Frontier models are a commodity input. What compounds — and what a competitor can't simply buy — is the workflow underneath: the accumulated context, the proprietary data, the traceable trust. A model is a capability. A workflow is a position.
Every company building an AI product right now is renting the same engines. The frontier models are extraordinary, and they are also a commodity input — a few labs make them, everyone calls the same APIs, and the gap between them narrows with each release. If your product is a thin wrapper around a model, you have built a feature, and features get absorbed. The model you're proud of today is the baseline everyone has by next quarter.
So the real question — the one I ask myself about every product I touch — isn't which model are you using. It's what gets better every time someone uses your product that a competitor can't simply buy.
The answer is almost never the model. It's the workflow: the accumulated context, the proprietary data that compounds, the way the work actually gets done, and the trust that builds up around all of it. A model is a capability. A workflow is a position.
I think about this most concretely through the customer intelligence platform I've been building. Underneath the surface feature — synthetic focus groups, persona-based research — there's a stack that gets harder to replicate at every layer. Ingestion is replicable; anyone can pull in reviews and survey data. Normalization and theme extraction take real engineering, but they're catchable. It starts to get interesting at persona enrichment, where the trick is translating signals into behavior rather than injecting raw facts — a methodology choice that competitors leaning on basic retrieval won't stumble into. And it becomes genuinely defensible at the traceability layer, where every claim carries its provenance, confidence, and freshness all the way through to the final report.
Stack those together and you get a flywheel, not a feature. More connected signals make the personas more realistic. More realistic personas produce better sessions. Better sessions produce reports with traceable evidence. That evidence builds buyer trust, trust drives more usage, and usage pulls in more signal. None of those loops is the model. All of them are workflow. And the whole thing compounds in a direction a well-funded competitor can't shortcut, because they'd have to rebuild not just the software but the accumulated, brand-specific intelligence that the software has been quietly collecting.
This is the same logic that made the last generation of software durable.

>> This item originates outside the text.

crystal  system  theory  spin-up minus spin-down electron count in the atom's Voronoi cell [electrons]
c-Si  N_i-Ge_Si complex, charge 0, spin 1/2, about Cs symmetry, nucleus: Si with 1 N at 1.77 Å and 4 Si at 2.33 to 2.66 Å, 2.66 Å from the atom with the most spin  PBEsol on HSE06 geometries  0.026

When the reaction [C8H17S]* + MoCl5 → Cl* + [C8H17S]MoCl4* at a full inhibitor layer of 1-octanethiol (bound by OctSH → C8H17S* + ½ H2; 5.9 per nm²), less one molecule per cell, on Mo(110) (clean surface) (in-plane cell area 1.54 nm², pressure of the gas 10 Pa) is calculated with transition-state theory on rev-vdW-DF2//r2SCAN+rVV10 (remark: not checked against measurements; each molecule is taken to wait as the bound ion; from a constrained structure, not a true saddle; the rate leaves out the wait in a deeper state, so may be far too fast; the reference layer relaxed to a lower form; the top may be a constrained point on the way into the layer; with estimated vibrations), the log10(k_rev/s⁻¹) at 400 °C is -14.4 and the log10 of the reaction probability at 400 °C is -5.9.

Salesforce and HubSpot didn't win because their databases were technically superior. They won because the CRM got more valuable the more you put into it, which made leaving expensive. The data was the moat. AI doesn't change that pattern — it raises the stakes, because now the accumulated data doesn't just sit there, it actively makes the product smarter.

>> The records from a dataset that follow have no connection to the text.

Calculated properties

Pb2Si3C4Ge (P3m1), +1.5% biaxial strain in the (0001) plane, other dimensions held / r2SCAN+rVV10 / density of states within about 0.2 eV of the Fermi level 0.155 states/eV per atom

Simulation summary

Compound & Space group & System & Functional & Remark & Calculated minimum direct band gap [eV] & observed \\
\hline
MgYbGe(100) surface & Pnma, no. 62 & film 3.6 angstroms in thickness & GGA-PBEsol & doubtful: the gap is so narrow that the bands may be crossed or inverted & 0.037 & - \\
scheelite-type yttrium orthovanadate(101) surface & - & film 9.1 angstroms in thickness & AM05 & - & 3.222 & bulk YVO4 (I41/amd): band gap 3.8 eV \\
## (112̄0) hexagonal YMnC₂ surface (P6₃/mmc), film 6.7 angstroms in thickness
HISS results
computed bandgap: 0.0 eV

## (110) tetragonal Pb₄SSe₂Te surface (P4/mmm), film 12.3 angstroms in thickness
r2SCAN+rVV10 results
computed bandgap: 1.0 eV

## tetragonal CuCdHgAlS₄ (I4̄)
HSEsol results
computed bandgap: 1.7 eV

## BaAuSn, (11-20) film, about 12 Å thick
HSE06 results
computed bandgap: 0.0 eV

First-principles data

Formula & Space group & Case & Method & Result \\
\hline
KMgBi & Pnma & (013) surface & r2SCAN meta-GGA & specific surface energy 0.4 J/m² \\
Ba2CdAs2 & Cmc21 & neutral Cd vacancy & r2SCAN meta-GGA & total magnetic moment change ΔM upon vacancy formation 0.00 Bohr magnetons \\
BaLaCuTe$_3$ (barium lanthanum copper telluride) & Pnma, orthorhombic & - & HSE06 hybrid DFT & theoretical energy band gap 1.2 eV \\
Ca$_2$CdO$_3$ (calcium cadmium oxide) & Immm, orthorhombic & - & r2SCAN+rVV10 & crystal density 4.99 g/cc; decomposition energy (negative if stable) -1 meV per atom; cohesive energy of the solid 5.02 eV atom⁻¹ \\
Na$_2$As$_7$Te$_{12}$ & C2/m, monoclinic & (001) slab & r2SCAN meta-GGA & electron work function 5.2 eV \\
Zn$_3$Ga$_6$SnGe$_2$As$_3$P$_9$ & Cm, monoclinic & - & DFT (PBEsol) & volume per atom 21 Å3/atom \\
Ga$_2$AlRhO$_6$ (gallium aluminum rhodium oxide) & P2$_1$/m, monoclinic & - & HSE06 hybrid DFT & theoretical direct band gap 3.57 eV; bandgap calculated with spin–orbit coupling (SOC) 3.49 eV; crystal density 5.83 g/cc; decomposition energy (negative if stable) 24 meV per atom \\
Sc$_3$O$_4$F & Pnma, orthorhombic & hydrogen at an interstitial site ($\mathrm{H_{i}}$) & r2SCAN, against HSE06's band edges & donor ionisation energy (E$_C$ − E$_D$) 2.44 eV; min(E$_T$ − E$_V$, E$_C$ − E$_T$) for the deepest defect level 2.44 eV; acceptor level above the VBM 4.06 eV; formation energy of H_i⁺ at the VBM relative to H$_2$ gas -2.56 eV \\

Simulation summary

HfMoN2 [P-6m2], +2.25% shear strain between [11-20] and [0001] | MACE-MPA-0 (machine-learned potential) | strain energy per atom 1.784 meV per atom | shear stress σ_s 2.296 GPa
SnSSe [P63mc], -0.8% biaxial strain in the (0001) plane | GW (G₀W₀@PBE) | calculated E_g (direct) 1.494 eV
zinc-blende InSb | PET-OMat-S (machine-learned potential) | empirically estimated Vickers hardness 2.474 GPa | polycrystalline longitudinal sound velocity 3.320 km/s | shear sound speed (polycrystalline) 1.745 km/s | Debye temperature from elastic constants 175.1 K; vs experiment: Knoop hardness 2.2 GPa, longitudinal speed of sound 3.4 km/s, transverse speed of sound 1.91 km/s (293 K), Debye temperature 200 K (calorimetric, limit at 0 K)
CaIrS2O [Cmcm], at 10 GPa | MACE-MPA-0+D3(BJ) (machine-learned potential) | volume 14.6 Å³ per atom
VSnTe4 [P3m1], no spin | LDA (VWN) (remark: doubtful: it includes the strain energy of another functional's geometry) | energy difference E − E_FM (reference initialized as FM) 99.13 meV per V atom
WSTe [R3m] | TASK | calculated E_g (direct) 1.794 eV
Ba3HfSnO7 [I4mm] | PBEsol (remark: doubtful) | directionally averaged hole effective mass (harmonic mean) 1.387 m_0
GaB3N2As2 [R3m] | GFN1-xTB (tight binding) | volume 11.3 Å³ per atom
Cd6S2Se3Te [P31m], +1.2% uniaxial strain along [0001] | HSE06@PBE | calculated E_g (direct) 1.606 eV
ordered In0.5Ga0.5Se [Pm] | HSE06@PBE | calculated E_g (direct) 1.091 eV
In2GaAlS6 [P-6m2] | PBEsol | calculated E_g (direct) 0.380 eV
HfGe3O8 [Cmmm], -1.2% biaxial strain in the (001) plane | HSE06@PBE | calculated E_g (direct) 3.888 eV
K2PbO3 [Cmcm] | PBEsol | calculated E_g (direct) 1.207 eV
Ru2Co3Al5 [P-6m2] | SevenNet-0 (machine-learned potential) | polycrystalline shear modulus in the Voigt-Reuss-Hill approximation 42.33 GPa | E_Hill 112.8 GPa | C11 210.9 GPa | C12 121.3 GPa | C13 61.73 GPa | C33 142.1 GPa
BaSrZr2O6 [Amm2], +0.5% biaxial strain in the (001) plane | PBEsol | a 8.359 Å | unit cell dimension b 5.913 Å | c 5.876 Å | volumetric mass density 5.757 g/cm3 | average nearest-neighbor distance 2.218 Å | shortest Zr–X distance (X in the first shell) 2.065 Å
TiSe2, sheet | SevenNet-0 (machine-learned potential) | frequency of the lowest Γ-point optical mode (negative values denote imaginary frequencies) 98.92 cm^-1
InTe [Pnnm] | PBEsol (remark: without LO-TO splitting) | top zone-centre optical mode 183 cm^-1
TiZr2WSi4 [Pmm2] | MACE-MPA-0 (machine-learned potential) | formation energy -0.41 eV/atom
InSe, sheet | LDA | electron affinity χ 4.46 eV
Cd4SSeTe2 [P-42m] | Stillinger-Weber (force field) (remark: without LO-TO splitting) | top zone-centre optical mode 340 cm^-1
Ti2Nb3CrN6 [P3m1] | PET-OMat-S (machine-learned potential) | volume 10.2 Å³ per atom
PbSrTi2O6 [P4/mmm] | WC | calculated E_g (direct) 1.968 eV
PbTiO3 [R3m] | WC | electron effective mass 1.34 m_0
NbB2 [P6/mmm], on the lattice of VB2 | r²SCAN+rVV10 | D(E) averaged from about 0.2 eV below to about 0.2 eV above E_F 0.215 states/eV per atom | Fermi-surface average of v_F 11.19 10⁵ m/s | polycrystalline shear modulus in the Voigt-Reuss-Hill approximation 359.2 GPa | E_Hill 897.1 GPa | C11 1032 GPa | C12 312.4 GPa; vs experiment: unstrained NbB2 (ε, AlB2 type, P6/mmm): Young's modulus 637 GPa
DFT results

[hybrid DFT (HSE06)] Sc2TiO5 (space group P1): calculated band gap = 5.04 eV
[hybrid DFT (HSE06)] BaLa2O4 (space group R-3m): calculated direct band gap = 4.63 eV
[hybrid DFT (HSE06)] AgBiMnTeO6 (space group P2_1, #4): calculated band gap = 3.19 eV
[DFT (r2SCAN)] YHfAu6(001) (space group P2_1/m, #11): surface energy σ = 1.13 J m-2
DFT results

crystal & symmetry & method & volume [Å³/atom] \\
\hline
ZnZrMg & P4/nmm, no. 129 & HSE06 & 19.8 \\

Computed values

LAK run on tetragonal NaEuCd2 (P4/mmm) (remark: doubtful) finished: average vF = 5.372 10⁵ m/s
LDA (VWN) run on GaS, 2D sheet finished: calculated smallest direct gap = 2.605 eV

When orthorhombic Pb23HgO24 (#38) is calculated with r2SCAN+rVV10, the mean atomic volume is 19.8 Å3/atom.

There's a hard corollary I've had to internalize: a workflow moat only compounds if the workflow is actually being used the way you designed it. If users connect one data source and never the second, the intelligence layer stays thin and the switching cost stays low. If the evidence isn't persisted, if the value doesn't visibly grow over time, the moat exists on a whiteboard and nowhere else. The architecture being right is not the same as the moat being real. Execution is where defensibility is won or lost, and it's won in the unglamorous places — onboarding that makes the second integration feel obvious, an interface that lets people feel the system getting smarter.
This is also why I've stopped worrying about showing the product. Founders sometimes hide their UI out of fear that someone will copy the magic. But if the magic is a clever prompt, it was never a moat to begin with. If the magic is four layers of compounding, brand-specific intelligence with provenance baked in, you can demo the whole thing on stage and your competitor still leaves with nothing they can use. The visible part is the use case. The platform is everything underneath that gets better with every session.
So when I evaluate what I'm building, or what someone else has built, I've trained myself to look past the model entirely. Show me the loop. Show me what accumulates. Show me what a customer would lose by leaving. That's the moat — and it has almost nothing to do with which engine is under the hood.